Sofia’s niece takes on new roles behind and in front of the camera.

Photography by David Slijper Styled by Patrick Mackie

In photographs, Gia Coppola—the granddaughter of Francis Ford and niece of Sofia and Roman—is strikingly feline, a lithe cat who seems a little wild. But in person, she’s girlish and soft-spoken, amused and detached at the same time. It’s not the sort of commanding personality that would foretell a career as a movie director. “In high school, I didn’t always relate to my friends,” says Coppola, 27. “I was more of a spectator.” 
The budding filmmaker’s first feature, Palo Alto (out May 9), 
is an astutely observed record of teen ennui. There’s sex and drugs and car crashes, but the film, which Coppola adapted from James Franco’s 2010 short-story collection of the same name, is just as much about the ellipses between the misadventures. “My goal 
was to capture that essence of young adults trying to find their place in life,” she explains.

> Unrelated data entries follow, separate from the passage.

Calculated properties

formula, functional, longest C-H bond length in the adsorbate [Å], longest Mo-O bond length in the adsorbate [Å]
MoO2(CH3)Br adsorbed on Mo(111), rev-vdW-DF2, 1.12, 2.04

Computed values

| Crystal | System | Functional | Remark | Result |
|---|---|---|---|---|
| SiMe3(NHSiMe3) adsorbed on hydroxylated monoclinic ZrO2(-111), with 4.5 bridging OH per nm² | adsorbed without dissociation, 0.75/nm² | r2SCAN+rVV10 | a bond of the surface opens | net Bader charge on the adsorbate 0.06 e; vacuum level shift on adsorption -0.37 eV |
| Si/Sn co-doped tetragonal ZrO2 (P42/nmc) with 6.25% Si and 6.25% Sn on the cation sites | zero external stress, random alloy modelled by one Zr28Si2Sn2O64 SQS | HSE06 hybrid DFT | not checked against measurements; the tetragonal cell is distorted, and is tetragonal only on average | calculated band gap (counting any defect levels) 5.31 eV |
| wurtzite AlN, 180° domain wall, (31-40) wall plane | stepped IDB* (a kink each 3½ cells), propagating through movement of those kinks, under -2% c-plane biaxial strain | r2SCAN meta-GGA | not checked against measurements | wall energy 298.2 mJ/m²; barrier for the whole wall to move one step 181.0 mJ/m²; change in polarization across the wall 288.5 μC/cm² |
| V–Ba pair (neutral atoms, isolated) | state: lowest found, energy reference: free atoms | scalar-relativistic LDA | not checked against measurements | interaction energy (0.3 Å apart) 8022.1 eV; interaction energy (0.35 Å apart) 5418.9 eV; interaction energy (0.4 Å apart) 3820.8 eV; interaction energy (0.45 Å apart) 2759.8 eV; interaction energy (0.5 Å apart) 1995.0 eV; interaction energy (0.6 Å apart) 1077.1 eV |
| SiH3SiH2 coadsorbed with a pre-existing CH3CH(CH3)O adlayer (4.4 per nm²) on Si-terminated C54-TiSi2(111) | slab area 1.36 × 10⁻¹⁴ cm² per cell | optB88-vdW//rev-vdW-DF2 | the same calculation in rev-vdW-DF2 missed its lab check on clean surfaces; the surface itself rearranges; the layer rearranges into a higher form than its reference, and a lower one may exist; an adsorbed state may be short-lived; the layer has a lower arrangement that the search missed; the search may have missed a lower arrangement of the layer | formation energy (against SiH4(g) and H2(g)) 0.65 eV; change in adsorption energy from the clean surface (positive if weaker) 1.13 eV |
| B solute at the (10-12)[1-210] STGB in hcp Ru | interstitial, 5.84 solute atoms/nm² | LAK + Landauer transport | the same calculation in r2SCAN missed its lab check on pure metals' clean boundaries; the solute changed the boundary's structure; may not be converged | specific resistance added to the clean boundary's 0.019 fΩ m²; specific resistance 0.569 fΩ m²; mean electron reflection probability 49.9 %; Landauer conductance per area 0.8764 ×10¹⁵ S/m² |
| Y/Ta co-doped tetragonal HfO2 (P42/nmc) with 12.5% Y and 12.5% Ta on the cation sites | zero external stress, random alloy modelled by one Hf24Y4Ta4O64 SQS | r2SCAN+rVV10 | not checked against measurements; the tetragonal cell is distorted, and is tetragonal only on average | Hill bulk modulus 207 GPa; Hill shear modulus 55 GPa |
| the aqueous cleavage of the Si-H bond of SiH2(SiH3)-H (a cluster model of silicon) by HF | 3 further explicit waters, etchant at 1 mol/L, direct path with no adduct | r2SCAN-D4/SMD//B3LYP-D4 | this method missed its lab check | Gibbs energy of the reactant complex relative to the separated reactants (25 °C) 27.4 kJ/mol; Gibbs energy of the transition state relative to the separated reactants (Si-F forms, Si-H breaks and 4 H transfers, 25 °C) 76.4 kJ/mol; Gibbs energy of the product complex relative to the separated reactants (25 °C) -33.5 kJ/mol |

DFT results

Compound  Space group  System  Functional  Remark  Surface energy [J/m²]
NbSr₂O₄  I4/mmm  (1 0 2)-oriented surface  r²SCAN+rVV10  -  1.1
ordered BeGe₀.₅Si₂.₅As₂  Cm  (9 1 0)-oriented surface  r²SCAN  -  1.0
Ba3Sr9Bi4I4Br8  C2  (100) surface  r²SCAN  perhaps lowered by a distortion  0.4
BeGe2B2O8  I41/acd  (100) surface  r²SCAN  -  1.1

Crystal	Symmetry	Case	Theory	Remark	Theoretical band gap [eV]	lab value
WMo3Se2Te6	Pm	-	GGA-PBEsol	-	0.00	-
Hf2NbMo3N6	P-62m	-	optB88-vdW	-	0.00	-
MoWSe4	C2/m	sheet, 2 layers	PBE+D3(BJ)	-	1.16	Mo0.5W0.5Se2 (monolayer, P63/mmc): optical gap = 1.57 eV (monolayer, 300 K, photoluminescence)
RhCo₂	-	(001) thin film, approximately 12 Å thick, {110} in cubic notation	GGA-PBE	-	0.00	-
θ-aluminum oxide	-	-	HSE	-	6.46	band gap = 7.4 eV (θ)
marcasite-type iron diselenide	Pnnm	-	SCAN	doubtful	0.93	band gap = 1.0 eV (orthorhombic)
Cd₃Ga₂SnO₈	Cm	-	HSE06@PBE	-	2.12	-
zinc metastannate	C2/m	(001)-oriented surface, film 11.6 angstroms in thickness	DFT-LDA	-	1.71	ZnSnO3 (phase not stated): band gap = 3.5 eV (1e+20 carriers per cm³)
nickel monosulfide	P4₂/mmc	(101)-oriented surface, film 5.7 angstroms in thickness	GGA-PBEsol	-	0.00	bulk NiS (hexagonal NiAs-type, low-temperature phase, P63/mmc): band gap = 0.15 eV (single crystal, optical reflectivity)
pyrite-type CdS₂	Pa-3	(001)-oriented surface, film 15.7 angstroms in thickness	SCAN	doubtful: the k-points may have missed a band edge, or a crossing of bands	1.70	-
In₃Ga₃Se₄Te₂	Cm	-	HSE06@PBE	-	0.97	-
W2MoSi6	C222	-	HSEsol	-	0.35	-
La3In4Ga	I4/mcm	-	optB88-vdW	-	0.00	-
epsilon-iron monosilicide	P2₁3	(001)-oriented surface, film 11.1 angstroms in thickness	WC	-	0.00	bulk FeSi (cubic B20, P213): band gap = 0.07 eV (single crystal, infrared reflectivity)
ordered GeSe₀.₇₅S₀.₂₅	-	atomically thin sheet	HSE	-	1.40	-
Ru2Ni	P-3m1	(11-20) surface, 5.3 Å film	GGA-PBE	-	0.00	-
monoclinic GaAlO₃	-	(001)-oriented surface, film 16.5 angstroms in thickness	DFT-LDA	-	1.64	GaAlO3 (alloy, R-3c): band gap = 6.45 eV (film, XPS energy-loss onset)
Hf₃Se₅S	P31m	atomically thin sheet, 1-layer slab	PBE0@PBE	-	2.23	-
ordered SnS₀.₅Te₀.₅	R-3m	(11-20)-oriented surface, film 8.5 angstroms in thickness	GGA-PBEsol	-	0.62	-
rock-salt PbS	Fm-3m	-	DFT-LDA	doubtful: the gap is so narrow that the bands may be crossed or inverted	0.05	band gap = 0.4 eV (bulk)
ordered Sn₀.₂₅Si₀.₇₅C	Cm	-	DFT-LDA	-	0.00	-
zinc-blende ZnSe	F-43m	(110) surface, 6.1 Å film	HSE	-	2.92	bulk ZnSe (F-43m): band gap = 2.71 eV (direct)
ordered MoTe₀.₇₅S₀.₂₅Se	-	atomically thin sheet	HSE06@PBE	-	1.71	-
Cs₆BiSb	P4/mmm	-	HSE06+D3(BJ)	-	0.86	-
Ca2Ta2O7	Fd-3m	-	DFT-LDA	-	2.33	-
copper(II) oxide	P4₂/mmc	(101)-oriented surface, film 10.2 angstroms in thickness	PBE+U	-	0.00	-
Zn2SSe	P3m1	(11-20) surface, 3.9 Å film	HSE06@PBE	-	3.93	-
ordered InCl₀.₅Br₀.₅	Amm2	atomically thin sheet, 1-layer slab	HSE06@PBE	-	3.08	-
TiSeS	-	sheet	GGA-PBEsol	-	0.25	-
Pt₃Pd₂	C2/m	(001)-oriented surface, film 4.4 angstroms in thickness	GGA-PBEsol	-	0.00	-
rock-salt BaSe	Fm-3m	(110) surface, 13.9 Å film	r²SCAN	-	2.07	bulk BaSe (Fm-3m): band gap = 3.6 eV
MgO	F-43m	-	PW91	-	3.67	MgO (rock-salt, Fm-3m): band gap = 7.8 eV (approximate)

cobalt manganese sulfide CoMnS2 (space group No. 26) by r2SCAN+rVV10 → density 3.82 g/cm³, energy above competing phases 26 meV/atom, cohesive energy 4.42 eV/atom
NaCuO2 (space group C2/m) by PBE → density 4.03 g/cm³, energy above competing phases 9 meV/atom, cohesive energy 3.70 eV/atom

With PBEsol, we obtain for Si: silicon with 1 C, 1 P and 1 H added, and 1 Si removed, in charge state +2, structure 597d4f an energy from the start of 0.02 eV.

With r2SCAN, we obtain for HfO2: polar orthorhombic HfO2 with 1 N, 1 Y and 1 H added, and 1 Hf and 1 O removed, in charge state −1, structure 26fbb9 an energy from the start of -0.91 eV.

After studying photography at Bard College in upstate 
New York, Coppola started making short films for fashion brands like Rodarte, Opening Ceremony, and Diane von Furstenberg. “That was kind of my film school,” she says. Higher education came on the set of her grandfather’s 2011 movie, Twixt, where 
she shot behind-the-scenes footage. Ultimately, it wasn’t the Coppola clan that pushed her into the family business, but Franco. After they were introduced by her mother, 
the stylist Jacqui Getty, at a party, the actor sent Coppola his book and encouraged her to turn it into a movie. She fleshed out her favorite characters and cast a crew 
of Hollywood up-and-comers, as well 
as Franco (who plays a predatory girls’ soccer coach) and Val Kilmer (a pot-smoking dad). There is just one member of Coppola’s family in the film—her mother, who has a cameo as an unwitting yoga mom. “I had to force her to do it,” Coppola says. “And now she wants to act all the time.”